Google Sites as part of Google Apps for Domains served it's purpose of providing a place for the content of the site to live after the servers it used to live on in Telehouse (London) were decomissioned, however, it's limitations have reached the point that something had to change.

The site now lives at Linode (Link without referral code here)

This change has allowed for a number of improvements, including the following:

  • Default Encrypted - while there's nothing here right now that needs encryption, encryption by default would seem to be a good thing. The certificate comes from Let's Encrypt, a new Certificate Authority (CA) that plans to change the internet to be encrypted by default.
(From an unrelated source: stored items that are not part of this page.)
| formula | space group | system | functional | remark | result | observed |
|---|---|---|---|---|---|---|
| Co4AgNb | F-43m | at the lattice parameters of NbAgCu4 | HSEsol | doubtful | lowest zone-centre optic mode frequency (negative when imaginary) -303.2 cm⁻¹ | - |
| Zn3Mg3S2Se4 | Cm | under uniaxial strain of -1% in the [010] direction | GGA-PBEsol | - | E(ε) − E(0) 0.449 meV/atom; stress along the uniaxial loading direction (positive for tension) -0.627 GPa | - |
| Mo3Ti3C4N2 | P4mm | - | SG4 | - | average DOS within approximately ±0.4 eV of the Fermi level 0.468 states/eV per atom | - |
| Sn2Cu2InAg3 | Amm2 | - | LDA | - | cell volume per atom 17.4 A^3/atom | - |
| GaO (gallium(II) oxide) | Immm | pressurized to 2 GPa | evGW0@r2SCAN | - | calculated direct gap E_g,dir 3.936 eV | - |
| In2GaSbTe6 | Pm | - | r2SCAN+rVV10 | - | lowest zone-centre optic mode frequency (negative when imaginary) -37.03 cm⁻¹ | - |
| BeCd3S2Se2 | R3m | - | PET-OMat-S (machine-learned potential) | - | Voigt–Reuss–Hill shear modulus 18.11 GPa; aggregate Young's modulus Y (VRH) 48.73 GPa; c11 74.12 GPa; c12 38.31 GPa; c13 37.06 GPa; c33 106.0 GPa | - |
| CsRbBr2 | R-3m | at 3 GPa | r²SCAN | - | static dielectric constant 4.2 | - |
| Zn3CoMg2 | R-3m | - | GGA-PBEsol | - | cell volume per atom 14.7 A^3/atom | - |
| PtCa4 | Pm-3m | - | r²SCAN | - | average DOS within approximately ±0.4 eV of the Fermi level 0.628 states/eV per atom; maximum phonon frequency at Γ (simulation cell) 255.5 cm⁻¹ | - |
| BiBa4Cl5 | Immm | - | MACE-MPA-0 (machine-learned potential) | - | compression modulus 23 GPa | - |
| WZr3Si2 | Fmm2 | - | HSE06 | - | Debye temperature from elastic wave velocities 484.9 K | - |
| PdNi2Ti3Ge3 | Amm2 | - | LDA | - | average DOS within approximately ±0.4 eV of the Fermi level 0.684 states/eV per atom; mixing enthalpy with respect to P-62m TiPdGe and P-62m TiNiGe 3.151 meV/atom | - |
| Pt5Pd | C2/m | - | r2SCAN+SOC | - | average DOS within approximately ±0.2 eV of the Fermi level 1.615 states/eV per atom | - |
| Al4Rh2Ir | Cmmm | - | PET-OMat-S (machine-learned potential) | - | Voigt–Reuss–Hill shear modulus 80.58 GPa; aggregate Young's modulus Y (VRH) 207.6 GPa; Poisson's ratio (Voigt–Reuss–Hill average) 0.288; polycrystalline longitudinal elastic wave velocity v_l 5.829 km s⁻¹; transverse sound velocity v_t of the polycrystalline aggregate 3.179 km s⁻¹; Debye temperature from elastic wave velocities 427.6 K | - |
| AuNb | Cmme | - | MACE-MPA-0 (machine-learned potential) | - | compression modulus 156 GPa | - |
| Pt3NiCo2Fe2 | Fmmm | - | GGA-PBEsol | - | ρ 14.36 g/cm3; mean nearest-neighbor separation 2.609 Å; lattice parameter along the a axis 7.362 Å; unit-cell edge length b 7.399 Å; unit-cell parameter c 7.419 Å; average nearest-neighbor distance around Ni (CN = 12) 2.614 Å | - |
| AgRhHf4 | P4/mmm | - | r²SCAN | - | ρ 13.08 g/cm3; mean nearest-neighbor separation 2.910 Å; lattice parameter along the a axis 3.233 Å; unit-cell parameter c 11.23 Å; average Ag-site bond length (12 nearest neighbors) 3.076 Å | - |
| Si3Ge2Sn | I-4m2 | -1.2% uniaxial strain along [001] | r²SCAN | - | E(ε) − E(0) 1.119 meV/atom; stress along the uniaxial loading direction (positive for tension) -1.239 GPa | - |
| Zr2HfS6 | C2/m | - | r2SCAN+D3(BJ)-ATM | - | reciprocal of the direction-averaged inverse hole effective mass 0.696 m0 | - |
| tetradymite-type Bi2Te2Se | R-3m | +1.5% uniaxial strain along [1-100] | GFN1-xTB (tight binding) | - | lowest zone-centre optic mode frequency (negative when imaginary) 41.63 cm⁻¹ | - |
| TiMnRhSn | F-43m | - | HSE12 | - | calculated VBM–CBM gap 1.03 eV | - |
| ordered GaSe0.5S0.5 | P3m1 | under uniaxial strain of +1% in the [1-100] direction | HSE06+D3(BJ) | - | calculated direct gap E_g,dir 2.103 eV; E(ε) − E(0) 0.725 meV/atom; stress along the uniaxial loading direction (positive for tension) 1.046 GPa | - |
| Ge2SeS2 | Cc | - | revPBE0 | - | calculated direct gap E_g,dir 3.361 eV | - |
| ordered Ga0.2Al0.8Sb | R3m | - | GGA-PBEsol | without LO-TO splitting | highest phonon wavenumber at q = 0 (without LO–TO splitting) 325 cm⁻¹ | - |
| Zr3In | I4/mmm | - | MS-B86bl | - | cell volume per atom 22.4 A^3/atom | Zr3In (Pm-3m): volume 22.18 Å³/atom (diffraction) |
| PbMn3 | Pm-3m | - | GGA-PBEsol | not the ground state | average DOS within approximately ±0.2 eV of the Fermi level 1.332 states/eV per atom; average v_F 1.524 10⁵ m/s; spin polarisation near the Fermi level -48.90 %; Voigt–Reuss–Hill shear modulus 44.99 GPa; aggregate Young's modulus Y (VRH) 119.2 GPa; c11 130.3 GPa | - |
| ThCs2IBr5 | Cm | - | HSE06+BSE | doubtful | binding energy E_b of the lowest-energy direct exciton 1.505 eV; lowest bright exciton energy 3.562 eV; real part of the complex refractive index at 589 nm with excitonic effects 2.006 | - |
| foordite (tin niobate) | - | -1.5% (001) biaxial strain | DD-PBE0 | - | calculated direct gap E_g,dir 2.726 eV | - |
| AlGa3N3Sb | Cm | - | r²SCAN | without LO-TO splitting | highest phonon wavenumber at q = 0 (without LO–TO splitting) 604 cm⁻¹ | - |
| Ag3O | P-31m | - | GGA-PBEsol | - | cell volume per atom 14.8 A^3/atom | volume 15.16 Å³/atom (diffraction) |
| ordered SnSe0.25Te0.75 | Pmmm | - | HSE06 | - | formation energy -0.29 eV atom⁻¹ | - |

The certificates are free and the CA will be fully open to the public in December 2015.
  • HTTP2 - the site now defaults to HTTP2 for browsers that support it, this did need encryption.
  • New responsive design - Based mostly on a design from HTML5 UP a site full of free to use designs licenced under a Creative Commons Attribution license, i.e. free for any use as long as you say it came from HTML5 UP. AJ/n33, the person behind HTML5 UP, has made a lot of different styles that all look pretty neat and make the jump between mobile, tablet, PC or any other viewing platform I've seen with elegance.
  • General content refresh - In updating the content to strip out Google Sites junk and clean up the HTML, a number of pages have been updated too, mostly minor updates, but, ensuring they are still current.